‘Ms. Purple’: Caring for dad is getting too hard, caring for a prodigal brother has its trials too
Justin Chon is on the brink of a moment. He made a name for himself in independent cinema with “Gook,” a raw, emotionally fueled 2017 debut that found stories in the details of larger-than-life incidents. In his follow-up, the similarly blistering “Ms. Purple,” Chon captures truths in the minutiae of relationships, honoring how small slights become enormous in the midst of an argument and how deep-seated pain, resentment and trauma become barriers to letting others in. “Ms. Purple” has distinguishable imperfections but soars by with that emotional honesty.
Kasie (Tiffany Chu) has been her father’s caretaker for so long that it’s become second nature, and at this point in his illness he’s more body than mind. It’s become too much – the latest nurse has quit, and her supplemental work as a late-night hostess can pay for only so much. Her estranged brother Carey (Teddy Lee) arrives at just the right time, jobless, aimless and looking for something to occupy his time. But despite the ability to fall back into a comfortable rhythm, their emotional wounds are always on the cusp of blowing apart the dynamic.
Written by Chon and Chris Dinh, the script expects the viewers to do their own heavy lifting. Little is done in terms of exposition (that’s fine) and we’re not forced to watch manipulative flashbacks (even better) – but there’s far too many establishing shots where we’re meant to watch either Kassie or Carey wander the streets of L.A.’s Koreatown, isolated in a life they didn’t choose. Moments of action are rare, which makes the ones that happen all the more engaging, and uneven and at times awkward dialogue make for a film that’s rougher around the edges that the perfectly composed frames would suggest.

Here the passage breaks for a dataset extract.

r2SCAN+rVV10 predicts that a surface O atom (bonded to H and Si; 3.3 Å below the surface's top heavy atom; one of 4 alike) of silylated SiO2 (α-cristobalite, (101) face) with 2.4 –OSi(CH₃)₃ and 2.4 residual OH per nm² (remark: one of several forms of this termination) has a d(O–H) of 0.96 Å and a d(O–Si) of 1.62 Å.
r2SCAN+rVV10 gives an O atom (in F4HMoO; bonded to H and Mo, and to Hf of the surface) of the adsorbed product of the step O-MoF5* + H2O → O-MoF4(OH)* + HF (earlier: MoF6 binds at O-H and loses F as HF) on hydroxylated (-111) surface of monoclinic HfO2 with 2.3 terminal and 2.3 bridging OH groups per nm² (surface concentration Γ = 0.76 nm⁻²) (remark: the product may have lower forms) a d(O–H) of 0.96 Å, a d(O–Mo) of 2.01 Å, an adsorbate–surface O–Hf bond length of 2.26 Å and a height along the surface normal, measured from the adsorbate-free slab's topmost heavy atom of 0.4 Å.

Those frames, for the record, are astonishing – breathtaking in how color composition is used to enhance lighting as a sun sets between two bodies, eclipsing the screen as we cut away. There’s a shot toward the end of the film of a room of bodies in celebration, everyone dressed in warm tones under fairy lights that hang from the ceiling, that captures perfectly the nurtured mindset of our leading lady. Chon seems inspired by Barry Jenkins (“Moonlight,” “If Beale Street Could Talk”) or, as Jenkins is, Kar-Wai Wong (“In the Mood for Love,” “Chungking Express”) in his compositions, and that, coupled with a score by Roger Suen, creates an atmosphere of overwhelming, operatic grief housed in a story told as intimately as any could be. It’s the juxtapositions that make “Ms. Purple” so fascinating.

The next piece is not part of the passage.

First-principles data

TaNb4Sb2Te2 (space group Cm) was studied in PBEsol, quasi-harmonic to first order, where its mean linear CTE (300–1000 K, PBEsol) equals 8.6 ppm/K, its direction-averaged linear CTE at 300 K from PBEsol equals 8.2 ppm/K, its thermodynamic Gruneisen parameter γth from PBEsol at T = 300 K equals 1.34 and its (∂P/∂T)_V at 300 K from PBEsol equals 2.54 MPa/K.
Within PBEsol, quasi-harmonic to first order, Lu5Re2C7 (space group Cmmm) is found to have a mean linear CTE (300–1000 K, PBEsol) of 7.0 ppm/K, a direction-averaged linear CTE at 300 K from PBEsol of 6.1 ppm/K, a thermodynamic Gruneisen parameter γth from PBEsol at T = 300 K of 1.32 and a (∂P/∂T)_V at 300 K from PBEsol of 3.21 MPa/K.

Chon hasn’t quite perfected his approach, but what he lacks in finesse he makes up for with sheer passion in the pursuit of telling honest and personal stories. “Ms. Purple” doesn’t land every line, but the moments that do are tremendous in their ability to marry such a human subject with such larger-than-life theatrics. And “Ms. Purple” may not be the most memorable film, but I’d wager Chon is a name we’re going to be hearing often and with excitement over the next few years.